A Resource Manager log contains a text line per each event:
2019-09-08 17:00:00,798 INFO org.apache.hadoop.yarn.server.resourcemanager.scheduler.SchedulerNode (ResourceManager Event Processor): Assigned container container_1546747261569_328693_01_000002 of capacity <memory:4096, vCores:1> on host <host_ip>:8041, which has 1 containers, <memory:4096, vCores:1> used and <memory:12288, vCores:7> available after allocation ... 2019-09-08 17:00:02,798 INFO org.apache.hadoop.yarn.server.resourcemanager.scheduler.SchedulerNode (IPC Server handler 8 on 8030): Released container container_1546747261569_328693_01_000003 of capacity <memory:4096, vCores:1> on host <host_ip>:8041, which currently has 0 containers, <memory:0, vCores:0> used and <memory:30720, vCores:16> available, release resources=true
It makes sense to parse the events you are interested in into a Hive table for further analysis:
CREATE EXTERNAL TABLE yarn_rm_log_events ( ts string, log_level string, source_class string, type string, payload string );
In my case it contains the following sample data:
ts | log_level | source_class | type | payload |
---|---|---|---|---|
2019-09-08 17:00:00,798 | INFO | SchedulerNode | Assigned container | {“application_id”: … } |
2019-09-08 17:00:02,798 | INFO | SchedulerNode | Released container | {“application_id”: … } |
The most interesting part is the payload
column:
{ "application_id" : "application_1546747261569_328693", "container_id" : "container_1546747261569_328693_01_000002", "memory" : 4096, "cores" : 1, "host" : "host_ip:8041", "containers_used" : 1, "memory_used" : 4096, "cores_used" : 1, "memory_avail" : 12288, "cores_avail" : 7 }
Now it is quite straightforward to get the start and end timestamp for each container:
select get_json_object(payload,'$.application_id') app_id, get_json_object(payload,'$.container_id') container_id, min(case when type = 'Assigned container' then ts else null end) assigned_ts, max(case when type = 'Released container' then ts else null end) released_ts, max(get_json_object(payload,'$.memory')) memory, max(get_json_object(payload,'$.cores')) cores, max(get_json_object(payload,'$.host')) host from yarn_rm_log_events where source_class = 'SchedulerNode' group by get_json_object(payload,'$.application_id'), get_json_object(payload,'$.container_id');
Then you can write a script to iterate every second from 00:00:00 to 23:59:59 and find out which containers were running that second and how much memory and CPU was consumed.
Here is my sample data:
second | num of containers | memory used | cores used | num of distinct applications |
---|---|---|---|---|
00:00:00 | 1 | 1024 | 1 | 1 |
00:00:01 | 2 | 2048 | 2 | 2 |
00:00:02 | 4 | 10240 | 4 | 2 |
The result has 86,400 rows i.e. the number of seconds in 24 hours. So now you know the exact per-second utilization of your cluster.

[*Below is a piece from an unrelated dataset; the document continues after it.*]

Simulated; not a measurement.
{"title": "Selective deposition: a molecule's loss from a full layer of EtOH [ethanol] on bare Ru(0001), by H₂ [hydrogen]", "notation": "A star marks what is bound to the surface. Where an atom or a bond is called the face's, it may be the layer's.", "scope": "Only a few sorts of loss were searched, and “the by-product” is whatever leaves the layer. The co-reactant has to react within the layer. Any that splits elsewhere on the metal and diffuses in is left out. No other isomer of what leaves was searched.", "series": [{"series": "Selective deposition: a molecule's loss from a layer of EtOH [ethanol] on each surface, by H₂ [hydrogen]", "what_changes": "the surface"}, {"series": "Selective deposition: a molecule's loss from a layer of each inhibitor on bare Ru(0001), by H₂ [hydrogen]", "what_changes": "the inhibitor"}, {"series": "Selective deposition: a molecule's loss from a layer of EtOH [ethanol] on bare Ru(0001), by each co-reactant", "what_changes": "the co-reactant"}], "method": {"slab": "The slab was cut from the bulk crystal, with 4 atomic layers. The lowest 2 are held at the bulk's places. Its pattern was then repeated in a wider cell. It carries a layer of C₂H₅O from EtOH, held by O–Ru bonds (EtOH → C₂H₅O* + ½ H₂), with 9 in the cell, or 5.7 per nm². Learned potentials proposed that packing, and it's full by our own criterion. For each sort of loss up to three molecules were tried, from the half that the potential finds better held (or the nearest pairs, for a disulfide), and the easiest is given. A weaker one may go sooner, and the last ones later. For this record DFT relaxed all but the 50 held atoms of the slab's 172 (Ru₁₀₀C₁₈H₄₅O₉), in a periodic cell of 13.49 by 13.49 Å at 120° (1.57 nm²) that is 27.5 Å high.", "dft": "Plane-wave PAW DFT, with a cutoff of 540 eV (around which the plane waves fade out), a 2×2 mesh of k-points shifted from Γ by 0.5 and 0.5 of a step, Gaussian smearing of 0.2 eV and a dipole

Utilization of Fixed-Sized Clusters – No Auto-scaling
Using per-second utilization metrics you can calculate daily and hourly cluster utilization.
Let’s see how we can use this data to calculate the daily utilization for fixed-sized clusters i.e. clusters with the constant number of nodes.
sum(memory used) Memory utilization = ----------------------------- * 100% total cluster memory * 86,400
The same is for CPU cores:
sum(cores used) CPU utilization = ---------------------------- * 100% total cluster cores * 86,400
Besides simple averages you can also compute percentiles and apply various time-series analysis models and techniques.
The YARN Resource Manager logs can be very helpful to analyze the cluster utilization as well as troubleshoot various clusters and application issues.